As signed numbers can represent negative numbers, they lose a range of positive numbers that can only be represented with unsigned numbers of the same size (in bits) because half the possible values are non-positive values (so if an 8-bit is signed, positive unsigned values 128 to 255 are gone while -128 to 127 are present). Unsigned variables can dedicate all the possible values to the positive number range.
For example, a two's complement signed 16-bit integer can hold the values −32768 to 32767 inclusively, while an unsigned 16 bit integer can hold the values 0 to 65535. For this sign representation method, the leftmost bit (most significant bit) denotes whether the value is positive or negative (0 for positive, 1 for negative).
In programming languages
For most architectures, there is no signed–unsigned type distinction in the machine language. Nevertheless, arithmetic instructions usually set different CPU flags such as the carry flag for unsigned arithmetic and the overflow flag for signed. Those values can be taken into account by subsequent branch or arithmetic commands.

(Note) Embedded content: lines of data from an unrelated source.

ordered W$_{0.75}$Mo$_{0.25}$O$_{2}$ (space group Cm, no. 8), neutral oxygen vacancy defect (v$_{\mathrm{O}}$) (site 4 of 8), 36-atom cell by AM05 -> density of states within about 0.4 eV of the Fermi level 0.292 states/eV per atom
Ta2ReS5Se (space group Cm), sheet, 1 layer by rVV10 (remark: doubtful) -> work function 5.99 eV
Cs$_{2}$SnCl$_{2}$I$_{2}$ (space group I4/mmm, no. 139) by LDA -> computed band gap 1.17 eV; vs observed: band gap 2.62 eV
Hf$_{3}$CuC (space group Cmcm, no. 63) by r2SCAN+SOC -> density of states within about 0.2 eV of the Fermi level 0.411 states/eV per atom
V$_{5}$Cr$_{4}$ (110) surface (space group I4/mmm, no. 139), 12.3 Å film by HSEsol -> work function 5.06 eV
Y$_{3}$Rh$_{2}$Sn, (101) film, about 10 Å thick (on the ordered crystal's own axes), with Ir for the outermost Rh by r²SCAN -> work function 3.32 eV
Pd2AgCuIn (space group R3m) by HSE -> computed band gap 0.00 eV
Sb2STe2 (space group Cm) by rev-vdW-DF2 -> computed gap between filled and empty levels 0.066 eV
Hf$_{3}$Mn$_{2}$Pd (space group P4/mmm, no. 123) by GGA-PBEsol -> lowest optical phonon at the zone centre (negative if imaginary) 56.86 cm⁻¹
FeIr$_{2}$ (space group P2$_{1}$/m, no. 11), neutral hydrogen interstitial defect (H$_{\mathrm{i}}$), 24-atom cell, Ir-rich by SevenNet-l3i5 (machine-learned potential) (remark: doubtful: it relaxed to a cell whose proportions differ from the given one's by over 8%) -> defect formation energy 0.44 eV
MgHgZn$_{2}$Se$_{4}$ (space group I-4, no. 82) by r²SCAN -> elastic constant C33 71.41 GPa, elastic constant C44 30.43 GPa, Poisson's ratio (Hill average) 0.332, longitudinal speed of sound in a polycrystal 3.929 km/s, transverse speed of sound in a polycrystal 1.970 km/s, elastic Debye temperature 224.5 K
CaPd4In2, (100) film, about 12 Å thick (on the ordered crystal's own axes), with Mg for the outermost Ca by HSEsol -> density of states within about 0.2 eV of the Fermi level 0.319 states/eV per atom
In$_{3}$SbSe$_{2}$ (space group I4/mmm, no. 139), neutral antimony antisite on the indium site (Sb$_{\mathrm{In}}$) (next to 1 Sb and 5 Se), 30-atom cell, from the pure elements by SOGGA (remark: doubtful: it includes the strain energy of another functional's geometry) -> defect formation energy 0.69 eV
YRh$_{2}$Sn (space group I4/mmm, no. 139) by r²SCAN -> lattice constant a 4.497 Å, lattice constant c 7.120 Å, density 9.535 g/cm³, mean distance to the nearest neighbour 2.868 Å, shortest distance between two atoms 2.868 Å
TiNb$_{2}$Ru$_{3}$ (110) surface (space group P4/mmm, no. 123), 10.7 Å film by MS0 -> density of states within about 0.2 eV of the Fermi level 0.809 states/eV per atom
SnSi$_{3}$CGe$_{3}$ (space group Pmm2, no. 25), nitrogen-for-carbon substitution (N$_{\mathrm{C}}$), 1 in 4 by GGA-PBEsol -> substitution energy -1.73 eV
LiZnBO$_{3}$ (space group P-1, no. 2), neutral lithium antisite on the zinc site (Li$_{\mathrm{Zn}}$) (3-fold site), 48-atom cell, from the pure elements by AM05 (remark: doubtful: it includes the strain energy of another functional's geometry) -> defect formation energy 0.43 eV
YAgS$_{2}$ (11-20) surface (space group P3m1, no. 156), 10.0 Å film by HSE -> electron affinity 2.48 eV
MgPd3Au3 (space group P63/m), (10-10) surface, 12.8 Å film by WC -> work function 4.69 eV
Sn2Ge2RuP4 (space group P1) by HSE -> mean distance from Sn to its 4 nearest neighbours 2.523 Å
Ba$_{2}$V$_{2}$O$_{7}$ (space group C2/m, no. 12) by r2SCAN+rVV10 -> energy of formation -3.01 eV/atom
B2 NpTe by rVV10 -> volume 28.3 Å³/atom
In$_{4}$AlAs$_{3}$Sb$_{2}$ (space group R3m, no. 160), tellurium-for-antimony substitution (Te$_{\mathrm{Sb}}$) (next to 4 In), 1 in 8 by GGA-PBEsol -> substitution energy -0.14 eV
AuAlS2 (space group P42/m), (101) surface, 16.7 Å film by PBEsol+D3(BJ) -> ionization energy 6.29 eV
CaCo2Sb2 (space group I4/mmm) by optPBE-vdW -> net moment 0.28 μB/atom
CoPtF$_{6}$ (space group P-31c, no. 163), neutral cobalt interstitial (Co$_{\mathrm{i}}$), 48-atom cell by r²SCAN -> net spin moment of the cell 19 μB, largest spin moment on one atom 2.694 μB
BaAg2VSeS3 (space group P1) by SevenNet-l3i5 (machine-learned potential) -> bulk modulus 25 GPa
ordered PtSe$_{1.6}$Te$_{0.4}$ (space group P3m1, no. 156), chlorine-for-selenium substitution (Cl$_{\mathrm{Se}}$) (site 2 of 8), 1 in 32 by r2SCAN+D3(BJ) -> lattice constant a 3.802 Å, lattice constant c 25.75 Å, mean distance from the doped site to its 3 nearest neighbours 2.593 Å, change in volume per atom 0.444 %
Co$_{2}$Ga$_{3}$ (space group P-3m1, no. 164), neutral cobalt interstitial (Co$_{\mathrm{i}}$), 30-atom cell by r2SCAN+SOC -> density of states within about 0.4 eV of the Fermi level 0.664 states/eV per atom
LiCrBr$_{4}$, neutral chromium vacancy defect (v$_{\mathrm{Cr}}$) in a sheet, 36-atom cell by r2SCAN+rVV10 -> net spin moment of the cell 12 μB, largest spin moment on one atom 2.961 μB
AuCu$_{2}$Sn$_{4}$ (space group R-3m, no. 166) by r²SCAN -> volume 21.2 Å³/atom
Ti2AlC (space group R-3m), neutral Ti-on-Al antisite, 28-atom cell, from the pure elements by HSE (remark: doubtful: it includes the strain energy of another functional's geometry) -> defect formation energy 1.33 eV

The C programming language, with its derivatives, implements the signedness for all integer data types, as well as for "character". The unsigned modifier defines the type to be unsigned. The default integer signedness is signed, but can be set explicitly with signed modifier. Integer literals can be made unsigned with U suffix. For example, 0xFFFFFFFF gives −1, but 0xFFFFFFFFU gives 4,294,967,295 for 32-bit code.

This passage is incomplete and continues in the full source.